Electronic nicotine delivery systems (ENDS), including e-cigarettes, are battery-operated devices which are vaped with the intent of delivering nicotine to the user. As these devices have become more prevalent on the market, so has the need to quantify different harmful and potentially harmful constituents (HPHCs) from those e-cigarettes. The FDA CTP has an established list of HPHCs, but my focus in collaboration with other labs was metals and volatile organic compounds (VOCs).

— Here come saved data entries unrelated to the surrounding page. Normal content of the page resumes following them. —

Calculated properties

We ran r²SCAN on the (10-10) face of zirconium osmium arsenide ZrOsAs [P-62m] (22.7 Å slab) and found that its electronic DOS in a window of about ±0.2 eV centered on the Fermi energy is 0.497 states/eV per atom.
We ran optPBE-vdW on the (100) surface of Fe8Zn [I4/mmm] (8.4 Å film) and found that its electronic DOS in a window of about ±0.2 eV centered on the Fermi energy is 1.110 states/eV per atom, its near-E_F spin polarization is -43.81 % and its maximum atom-resolved spin moment is 2.867 Bohr magnetons.
When the (001) face of NaCl-type CeO (9.8 Å slab) is calculated with HSE03, the electronic DOS in a window of about ±0.2 eV centered on the Fermi energy is 0.741 states/eV per atom.
We ran AM05 on a (001) thin film of intermetallic YFe4Sn6 (film thickness ~9 Å, plane indexed on the ordered lattice, Si replacing the outermost Sn atoms) and found that its electronic DOS in a window of about ±0.2 eV centered on the Fermi energy is 0.946 states/eV per atom, its near-E_F spin polarization is -28.54 % and its maximum atom-resolved spin moment is 1.500 Bohr magnetons.
When Nb8Pt [I4/mmm] is calculated with r²SCAN, the electronic DOS in a window of about ±0.2 eV centered on the Fermi energy is 0.784 states/eV per atom.
When the (11-20) surface of YScSe2 [R3m] (7.6 Å film) is calculated with HSE, the electronic DOS in a window of about ±0.2 eV centered on the Fermi energy is 0.476 states/eV per atom.
When a (010) thin film of nickel silicide Ni5Si (roughly 11 Å in thickness, outermost Ni sites occupied by Pt) is calculated with MS1, the electronic DOS in a window of about ±0.2 eV centered on the Fermi energy is 0.634 states/eV per atom, the near-E_F spin polarization is -26.01 % and the maximum atom-resolved spin moment is 0.612 Bohr magnetons.
When the (010) surface of VS [Pnma] (7.9 Å film) is calculated with HSE, the electronic DOS in a window of about ±0.2 eV centered on the Fermi energy is 0.569 states/eV per atom.
We ran GGA-PBEsol on a (100) thin film of AlAsB2P2 (film thickness ~9 Å, plane indexed on the ordered lattice, Sb replacing the outermost As atoms) and found that its electronic DOS in a window of about ±0.2 eV centered on the Fermi energy is 0.151 states/eV per atom.
When a (100) film of PdZrAs2 (about 8 Å thick (on the ordered crystal's own axes), with Pt for the outermost Pd) is calculated with MGGAC, the electronic DOS in a window of about ±0.2 eV centered on the Fermi energy is 0.616 states/eV per atom.
When a (010) thin film of intermetallic TiV6Mo5 (~13 Å thick ({110} of the parent cubic lattice), outermost V replaced by Mn) is calculated with GGA-PBEsol, the electronic DOS in a window of about ±0.2 eV centered on the Fermi energy is 0.905 states/eV per atom and the near-E_F spin polarization is -5.08 %.
We ran EV93 on the (101) face of intermetallic Co2NiAl3 [P4/mmm] (10.7 Å slab) and found that its electronic DOS in a window of about ±0.2 eV centered on the Fermi energy is 0.748 states/eV per atom.
We ran HSE on the (110) face of zircon-type CrGdO4 (7.6 Å slab) and found that its electronic DOS in a window of about ±0.2 eV centered on the Fermi energy is 0.267 states/eV per atom, its near-E_F spin polarization is 100 % and its maximum atom-resolved spin moment is 6.953 Bohr magnetons.
When the (10-10) face of Ge2Mo3SiTi3 [P-62m] (12.0 Å slab) is calculated with DFT-LDA, the electronic DOS in a window of about ±0.2 eV centered on the Fermi energy is 0.844 states/eV per atom.
When the zirconium aluminum silicide Zr2AlSi2 [Immm] is calculated with DFT-LDA, the electronic DOS in a window of about ±0.2 eV centered on the Fermi energy is 0.435 states/eV per atom.
When intermetallic Sr2Ni3 [P-3m1] is calculated with r²SCAN+rVV10, the electronic DOS in a window of about ±0.2 eV centered on the Fermi energy is 0.798 states/eV per atom.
First-principles data

r²SCAN on HSE06 geometries predicts that the nitrogen-oxygen pair (N(i)–O(i)) in 4H-SiC (4H polytype, charge +2, spin 1/2, about Cs symmetry, nucleus: C with 1 N at 1.39 Å and 3 Si at 1.85 to 1.97 Å, 1.39 Å from the atom with the most spin) (remark: in a test radical the isotropic part was over 25% off the all-electron value) has a ¹³C Fermi contact term a of -4.67 MHz and a dipolar ¹³C hyperfine coupling constant T (A∥ = a_iso + 2T) of 11.1 MHz.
{"formula": "ZnRuY", "sg": "P-6m2, #187", "xc": "HSE12s+SOC", "calculated band gap [eV]": 0.00}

Throughout this work, both the unaerosolized e-liquids and generated aerosols were characterized for metals and VOCs. Commercial disposable e-cigarettes were purchased, their e-liquids were extracted, and those e-liquids were analyzed for metal content. Across different batches and lots of the same products, metal levels varied greatly. An early focus of the work was determining where the metals in the e-liquid come from, which necessitated x-raying and deconstructing products to determine where e-liquid contacts materials of construction. To further inform on the metals that may be present in e-cigarette aerosols, we developed and constructed an ENDS aerosolization machine to vape e-cigarette products. The ENDS aerosolization machine is sufficiently adaptable for use in aerosolizing commercially available ENDS products, as well as refillable products, with the aerosol collectable in a variety of manners to permit analysis of metal content, VOCs, and cellular effects. Using this machine, we have determined that metals, such as copper, chromium, nickel, and lead, are transferred from e-liquids into aerosols at different efficiencies depending on the e-liquid carrier vehicle and the type of metal in the starting e-liquid. Similarly, we have developed an effective approach for the characterization of VOCs produced by aerosolization. This necessitated capturing volatile and non-volatile components of the aerosol. Our methodology uses real-time derivatization of the VOCs, namely formaldehyde, acetaldehyde, acrolein, acetone, propionaldehyde, crotonaldehyde and 2-butanone, followed by extraction, and analysis via mass spectrometry. From this body of research, we have developed validated methods to analyze unaerosolized e-liquids and generated aerosols from e-cigarettes in order to better understand the harmful and potentially harmful constituents within.